Ventas had previously told E&Y of the relationship, the release said.
The REIT also announced yesterday that it had fired E&Y on July 5, had hired KPMG as its auditor and fired Brehl. “As the company’s new independent public accounting firm, KPMG has been engaged to complete a re-audit and re-review of the relevant periods,” according to the Ventas release.
In a statement today, E&Y said: “This partner’s actions were a flagrant violation of our firm’s Code of Conduct and professional standards. Upon our learning of this matter, the partner was promptly terminated.”
Due solely to the finding that E&Y wasn’t independent of Ventas for the fiscal years ended December 31, 2012, and 2013, the accounting firm told its client that it was withdrawing its audit reports on the company’s financials for those years, Ventas said in an 8-K filing yesterday.

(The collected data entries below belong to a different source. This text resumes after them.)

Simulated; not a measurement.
{"formula": "Nb3Ir", "space_group": "Pm-3n", "property": "sound speeds, the Debye temperature, and rough estimates of the thermal conductivity", "method": {"name": "Christoffel's equation for sound, starting from the crystal as relaxed in revPBE+D3", "program": "dft", "run_in": "revPBE+D3", "by_quantity": ["Debye temperature, longitudinal speed of sound, transverse speed of sound: revPBE+D3, from the elastic constants"], "in_general": "The elastic constants, from strained cells in the ground state's own method, give the speeds and the Debye temperature. Cahill's model gives the conductivity of a glass, and Slack's formula a rough one for the crystal, with no scattering calculated and the anharmonicity guessed from Poisson's ratio. In our test on 51 measured crystals, with r²SCAN's elastic constants, Slack's was typically off by a factor of 2.6, either way. The ground state's own program gives the stresses. Our own scripts fit the elastic constants to them, and apply the published formulas."}, "values": {"longitudinal_sound_speed_of_a_polycrystal_in_km/s": 5.8, "shear_sound_speed_of_a_polycrystal_in_km/s": 3.13, "Debye_mean_of_the_sound_speeds_in_km/s": 3.45, "highest_sound_speed_in_any_direction_in_km/s": 6.34, "lowest_sound_speed_in_any_direction_in_km/s": 2.72, "acoustic_impedance_of_a_polycrystal_in_MRayl": 69.2, "Debye_temperature_from_the_elastic_constants_in_K": 405, "least_lattice_thermal_conductivity_at_300_K_by_Cahill's_model_in_W/(m_K)": 0.92, "lattice_thermal_conductivity_at_300_K_by_Slack's_formula_in_W/(m_K)": null}, "structure": {"cell": {"a": 5.08}, "sites": [["Nb", "6c", 0.25, 0, 0.5], ["Ir", "2a", 0, 0, 0]], "relaxed_in": "revPBE+D3", "starting_structure": "a measured one from the Crystallography Open Database"}, "notes_on_the_results": {"notes": ["Sound, from the elastic constants by the DFT code's revPBE+D3: in a polycrystal 5.80 km/s lengthwise and 3.13 in shear, from a bulk modulus of 246 GPa, a shear modulus of 117 GPa and a density of 11.93 g/cm³. Its acoustic impedance is 69.2 MRayl.", "The three waves' speeds in km/s are 6.34, 2.72 and 2.72 along a. Over all directions they range from 2.72 to 6.34.", "Debye temperature: 405 K, from a mean speed of 3.45 km/s, which is over the single crystal's directions and weights the slowest waves most.", "Cahill's model gives 0.92 W/(m K) at 300 K for the conductivity that its lattice would have as a glass, which is roughly the least that it could have.", "In revPBE+D3 it is a metal, whose electrons carry and scatter heat, so Slack's estimate is left out."]}, "run_times": {"this_calculation": ["revPBE+D3 relaxation in a fixed cell for the elastic constants, 2 runs (8 atoms, 13×13×13 k-mesh): 12 s (3 steps) and 28 s (4 steps) on 16 vCPUs (AMD EPYC)."]}}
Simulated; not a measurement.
{"formula": "NbRu5Ga4", "space_group": "P4/mmm", "property": "plasma frequency and Fermi velocity", "method": {"name": "r²SCAN", "program": "The DFT code and BoltzTraP2 26.3.1", "known_error": "In our tests on 28 metals, its plasma frequencies missed the measured ones by 13% in the median and were mostly too high, most of all in the magnets Fe and FeSn, at 1.7 and 2.6 times the measured."}, "notes": ["BoltzTraP2 interpolated the bands from 1334 irreducible k-points. The sums over the Fermi surface are at 300 K, without spin–orbit coupling. The plasma frequency is Drude's, unscreened. All electrons are taken to have one mean free path λ, which isn't calculated. Correlations that make electrons heavier are left out.", "These are the figures of the magnetic order that is given, and can change much with that order."], "caution": "The crystal's structure or ground state is in some doubt; see the notes after the results.", "structure": {"cell": {"a": 3.065, "c": 14.905}, "sites": [["Nb", "1a", 0, 0, 0], ["Ru", "1d", 0.5, 0.5, 0.5], ["Ru", "2h", 0.5, 0.5, 0.1033], ["Ru", "2h", 0.5, 0.5, 0.3008], ["Ga", "2g", 0, 0, 0.2076], ["Ga", "2g", 0, 0, 0.4018]], "relaxed_in": "r²SCAN", "starting_structure": "a calculated one from the Alexandria database"}, "values": {"plasma_frequency_eV": 4.99, "rms_fermi_velocity_1e5_m_per_s": 4.84, "resistivity_times_mean_free_path_1e-16_ohm_m2": 12.3, "lowest_plasma_frequency_eV": 2.73, "highest_plasma_frequency_eV": 5.8, "resistivity_times_mean_free_path_along_best_axis_1e-16_ohm_m2": 9.19, "resistivity_times_mean_free_path_along_worst_axis_1e-16_ohm_m2": 38.8}, "ground_state": {"method": "r²SCAN", "program": "dft", "energy_above_hull_meV_per_atom": 68, "magnetic_order": "antiferromagnetic", "kind_of_order_is_decided_in_this_method": false}, "notes_on_the_results": {"notes": ["The plasma frequency is 5.80 eV in the ab plane and 2.73 along c, with a root mean square of 4.99. On their own k-mesh, these sums have 0.57 states per eV and atom at the Fermi level.", "The resistivity times λ is 9.19 × 10⁻¹⁶ Ω m² in the ab plane and 38.8 along c, with a harmonic mean of 12.3.", "The remaining notes are on the crystal's structure and ground state.", "The magnetic order is undecided, since the lowest states are too close to rank with confidence. Only some starts reach its moments, and DFT often gives such a metal moments that the real one lacks, so this one's may not be real."]}, "run_times": {"this_property": ["r²SCAN single point with band energies, 13 runs (20 atoms, 338 k-points, spin-polarised): from 39 s (bands at 42 k-points) to 2.1 min (bands at 320 k-points) on 16 vCPUs (AMD EPYC), summing to 20 min.", "BoltzTraP2, band interpolation and Boltzmann transport, 5 runs (20 atoms): from 8 s (44 bands, 42 irreducible k-points) to 34 s (48 bands, 1,334 irreducible k-points) on 4 vCPUs (AMD EPYC), summing to 81 s.", "Together these used 5.4 vCPU-hours."]}}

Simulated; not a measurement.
{"formula": "Fe3B7O13F", "space_group": "R3c", "property": "magnetic ground state among collinear orders", "method": {"name": "r²SCAN+U (U = 2.5 eV on Fe)", "program": "dft", "known_error": "On oxides and halides with a U in our tests, it told rightly whether a magnet has a net moment or is an antiferromagnet in 158 of 184, missed measured ordered moments by 0.3 μB on average, and gave an order to 10 of 11 that really have none. Its competing phases and elements may have used any of our builds. Put on one zero, their energies agreed within 0.13 meV per atom in nine of ten, but about one magnetic run in fifty ended in another state."}, "notes": ["The moments are spins alone, and a site's is that within a sphere whose radius is about 0.4 of its atom's shortest bond.", "In our tests on oxides, the gap in r²SCAN with a U missed measured ones by 0.5 eV on average, and was about as often too wide as too narrow."], "caution": "Some of these results are doubtful; see the notes after them.", "values": {"magnetic_order": "antiferromagnetic", "kind_of_order_is_decided_in_this_method": false, "net_moment_μB_per_formula_unit": 0.0, "site_moments_μB": {"Fe": [3.48, -3.48]}, "list_of_orders": [{"order": "the ground state's order (spins opposed in 2/3 of the Fe–Fe pairs at 3.59 Å, 1/3 at 4.37 Å, all at 6.05 Å and 1/3 at 7.04 Å)", "energy_meV_per_magnetic_atom": -2.1}, {"order": "spins opposed in 2/3 of the Fe–Fe pairs at 3.59 Å, 1/3 at 4.37 Å, 2/3 at 6.05 Å and 2/3 at 7.04 Å", "energy_meV_per_magnetic_atom": -1.9}, {"order": "spins opposed in 2/3 of the Fe–Fe pairs at 3.59 Å, 1/3 at 4.37 Å, 2/3 at 6.05 Å and none at 7.04 Å", "energy_meV_per_magnetic_atom": -1.7}, {"order": "spins opposed in 2/3 of the Fe–Fe pairs at 3.59 Å, 2/3 at 4.37 Å, 2/3 at 6.05 Å and none at 7.04 Å", "energy_meV_per_magnetic_atom": -1.6}, {"order": "parallel spins", "energy_meV_per_magnetic_atom": 0}]}, "structure": {"cell": {"a": 8.563, "c": 21.191}, "sites": [["Fe", "18b", 0.0542, 0.5246, 0], ["B", "6a", 0, 0, 0.1123], ["B", "18b", 0.005, 0.4989, 0.2594], ["B", "18b", 0.0995, 0.204, 0.4808], ["O", "6a", 0, 0, 0.497], ["O", "18b", 0.0256, 0.2272, 0.9229], ["O", "18b", 0.0258, 0.4439, 0.6976], ["O", "18b", 0.0722, 0.3745, 0.1389], ["O", "18b", 0.1609, 0.0027, 0.6149], ["F", "6a", 0, 0, 0.3103]], "relaxed_in": "r²SCAN+U (U = 2.5 eV on Fe)", "starting_structure": "a guess, made by putting other elements into another crystal's structure, and relaxing or resizing it with learned potentials"}, "ground_state": {"method": "r²SCAN+U", "program": "dft", "energy_above_hull_meV_per_atom": 0}, "notes_on_the_results": {"notes": ["By their coarse meshes of k-points, the list's energies can be several meV off.", "The magnetic order is undecided, since the lowest states are too close to rank with confidence. One of them has a net moment of 4.0 μB per formula unit, and the values are for another. Spins are opposed in 2/3 of the Fe–Fe pairs at 3.59 Å and in 1/3 at 4.37 Å. The spins form alternating (101) layers, 3.5 Å apart.", "This is the lowest state found from 14 collinear starts. The list's distances and energies, per Fe, are from rougher runs with fewer k-points, on the structure relaxed from parallel spins. With the full k-points, and relaxed only where that promised a gain, this state lies 2.1 meV per Fe below parallel spins. Relaxing this order promised next to no gain, so its structure is the one to which the parallel start relaxed. The list leaves out further states, from −1.5 up.", "The electrons with a U may settle in several states, and this is the lowest that a search found in this cell."]}}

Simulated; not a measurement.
{"formula": "Ba4PCl5", "space_group": "Immm", "property": "effective masses", "method": {"name": "r²SCAN+rVV10 without spin–orbit coupling or phonons, as the bare bands' conductivity masses, averaged over each edge's carriers at 300 K", "program": "The DFT code and BoltzTraP2 26.3.1", "known_error": "We have no test on bands as narrow as its holes', whose masses depend strongly on the functional, and whose real carriers often hop as small polarons, while in our tests the electrons' masses of 12 semiconductors were 8% off HSE06's."}, "notes": ["A carrier's mass is the harmonic mean over directions.", "The distance to the next band is the least at one k-point, among the states within 0.1 eV of the edge.", "Values are capped at 50 mₑ. A heavier mass is only rough, and the interpolation's noise can make it far too light.", "Coordinates of k are in the reciprocal axes of the conventional cell.", "The remaining notes are on the crystal's structure and ground state.", "The gap of a halide in r²SCAN+rVV10 is typically 25 to 35% too narrow, by our tests."], "values": {"electron_mass_mₑ": 0.56, "electron_masses_by_direction_mₑ": {"along a": 0.35, "along b": 0.39, "along c": "over 50"}, "electron_density_of_states_mass_mₑ": 1.2, "effective_density_of_conduction_states_at_300_K_per_cm3": 3.2e+19, "conduction_bottom_at": "Γ", "distance_to_the_next_conduction_band_eV": 0.79, "hole_mass_mₑ": 4.4, "hole_masses_by_direction_mₑ": {"along a": 1.6, "along b": 32, "along c": "over 50"}, "hole_density_of_states_mass_mₑ": 6.8, "effective_density_of_valence_states_at_300_K_per_cm3": 4.5e+20, "valence_top_at": "zone-boundary point k = (0.5, 0, 0.5)", "distance_to_the_next_valence_band_eV": 0.13}, "structure": {"cell": {"a": 4.746, "b": 8.487, "c": 17.508}, "sites": [["Ba", "4g", 0, 0.2512, 0], ["Ba", "4i", 0, 0, 0.3131], ["P", "2c", 0.5, 0.5, 0], ["Cl", "2b", 0, 0.5, 0.5], ["Cl", "8l", 0, 0.258, 0.1753]], "relaxed_in": "r²SCAN+rVV10", "starting_structure": "a calculated one from the Alexandria database"}, "ground_state": {"method": "r²SCAN+rVV10", "program": "dft", "energy_above_hull_meV_per_atom": 53, "magnetic_order": "none"}, "notes_on_the_results": {"notes": ["Electrons, whose edge lies at Γ: 0.35 mₑ along a, 0.39 along b and 67 along c, with a harmonic mean of 0.56. Their density-of-states mass, with all bands and valleys, is 1.18 mₑ. At the edge's own wavevector, the next band lies 0.80 eV higher. Among the states within 0.1 eV of the edge, that vertical distance falls to about 0.79 eV.", "Holes, whose edge lies at the zone-boundary point k = (0.5, 0, 0.5): 1.56 mₑ along a, 31.5 along b and 350 along c, with a harmonic mean of 4.44. Their density-of-states mass, with all bands and valleys, is 6.83 mₑ. At the edge's own wavevector, the next band lies 0.42 eV lower. Among the states within 0.1 eV of the edge, that vertical distance falls to about 0.13 eV."]}, "run_times": {"this_property": ["r²SCAN+rVV10 single point with band energies (10 atoms, 24 k-points, bands at 34 k-points): 14 s on 4 vCPUs (Intel Xeon).", "r²SCAN+rVV10 single point with band energies, 5 runs (10 atoms, 24 k-points): from 6 s (bands at 189 k-points) to 21 s (bands at 320 k-points) on 16 vCPUs, summing to 58 s.", "BoltzTraP2, band interpolation and Boltzmann transport (10 atoms, 4 bands, 547 irreducible k-points): 15 s on 4 vCPUs (AMD EPYC).", "Together these used 17 vCPU-minutes."]}}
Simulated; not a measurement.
{"formula": "Sc10RuZn3", "space_group": "P6_3/mmc", "property": "magnetic moments under pressure", "method": {"name": "r²SCAN, from cells of slightly less and more volume with the shape and atoms relaxed, at 0 K", "program": "dft", "known_error": "In our tests of r²SCAN on three strongly magnetic metals, the net moment's fall with pressure was within 12% of the measured one in two of them, but three times too small in YFe₂, and in 29 crystals whose d ln m/d ln V was 1 or more, another meta-GGA found no magnetic order in half, and typically differed by a factor of two in the rest."}, "caution": "Some of these results are doubtful; see the notes after them.", "values": {"log_moment_slope_with_log_volume": 3.19, "hydrostatic_bulk_modulus_GPa": 70.4}, "structure": {"cell": {"a": 8.762, "c": 8.889}, "sites": [["Sc", "2a", 0, 0, 0], ["Sc", "6h", 0.5414, 0.0828, 0.25], ["Sc", "12k", 0.2072, 0.4144, 0.0579], ["Ru", "2c", "1/3", "2/3", 0.25], ["Zn", "6h", 0.8875, 0.775, 0.25]], "relaxed_in": "r²SCAN", "starting_structure": "a guess, made by putting other elements into another crystal's structure, and relaxing or resizing it with learned potentials"}, "ground_state": {"method": "r²SCAN", "program": "dft", "energy_above_hull_meV_per_atom": 3, "magnetic_order": "ferromagnetic", "kind_of_order_is_decided_in_this_method": false}, "notes_on_the_results": {"notes": ["With 2% less and more volume (steps of 0.02 in ln V), and the shape and atoms relaxed, in the same magnetic order, the pressure changes by +1.46 and −1.36 GPa, which is a bulk modulus of 70.4 GPa. Each 1% of volume changes a by 0.36% and c by 0.28%.", "The integral of the spin density's size, which is 0.13 μB per atom, changes by −7.60% when squeezed and by +5.17% when stretched, so d ln m/d ln V is 3.19. The net moment changes by −0.123 and +0.082 μB per formula unit.", "Its elastic constants didn't settle whether the structure is mechanically stable, and these results are for it with its symmetry kept.", "The remaining notes are on the crystal's structure and ground state.", "The magnetic order is undecided, since the lowest states are too close to rank with confidence. DFT often gives a metal weak moments that the real one lacks, so this one's may not be real."]}, "run_times": {"this_property": ["r²SCAN relaxation in a fixed cell, 7 runs (28 atoms, 6×6×6 k-mesh, spin-polarised): from 60 s to 5.5 min (both of those: 3 steps) on 16 vCPUs, summing to 19 min."]}}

Ventas noted that the senior E&Y partner on the Ventas account, who signed the 2012 and 2013 audit reports, was not the individual involved in the inappropriate personal relationship.
E&Y also told Ventas that those reports, as well as the audit firm’s quarterly review procedures of the company’s financials for the quarterly period ended March 31, 2014, should no longer be relied upon, according to the filing.
“E&Y’s decision to withdraw such audit reports and review was made exclusively due to the personal relationship in question, and not for any reason related to Ventas’s financial statements, its accounting practices, the integrity of Ventas’s controls or for any other reason,” Ventas said in the release.
Richard A. Schweinhart, the CFO of Ventas, has taken on Brehl’s responsibilities and will serve as the company’s acting chief accounting officer. “To the extent requested by the company and the Ventas Board of Directors, Mr. Schweinhart has also agreed to modify and/or defer his previously announced retirement plans to ensure completion of the re-audit work and a smooth transition to his successor,” according to the release.